05 February, 2005

Devil's advocacy

I had an interesting conversation after my kung fu class this morning where I found myself arguing against the anti-war position. It's not uncommon for me to swap sides in a debate out of irritation at weaknesses in someone's arguments (since, after all, knowing how to think is more important than knowing what to think). But this did underscore for me how conflicted I am about the fundamentals of the Bush invasion and occupation of Iraq. If, in spite of the terror of occupation and bombing, in spite of the American's efforts to manipulate events in Iraq to their benefit, the end product is a stable and relatively democratic regime, how will I feel about it? And I don't consider this to be a mere flight of fancy - it's a real enough possibility. Things may turn out okay. And if they do, then what? Does that mean that the ends justify the means? That it is morally acceptably, maybe even correct, to use force to depose dictatorships and replace them with democracies?

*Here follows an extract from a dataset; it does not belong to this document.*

# Estimates from a network trained on simulations for known or invented materials (not first-principles results)

| formula | symmetry | case | theory | remark | result |
|---|---|---|---|---|---|
| In₀.₃₂Se₀.₂₅S₀.₄₃ glass | - | - | ML-r2SCAN with HSE06's shift | a learned potential made the glass; this method failed a lab check | estimated Tauc optical gap 1.64 eV |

The facile answer is a clear "no", which is the response I'm supposed to give as an anti-imperialist. But the waters seem a bit muddied, to me. Yes, the intent in Iraq was mistaken, and at every step the Bush administration has demonstrated that they do NOT understand what democracy means, that they will push American advantage in disgusting and underhanded ways. But I've never seen a convincing refutation of the idea that inaction is morally indefensible, that allowing dictatorships to persist is tantamount to supporting oppression. And if the effective result of George W. Bush's interventionist policy is not imperialism, but rather the replacement of the bad with the good, on what leg does the anti-war argument stand?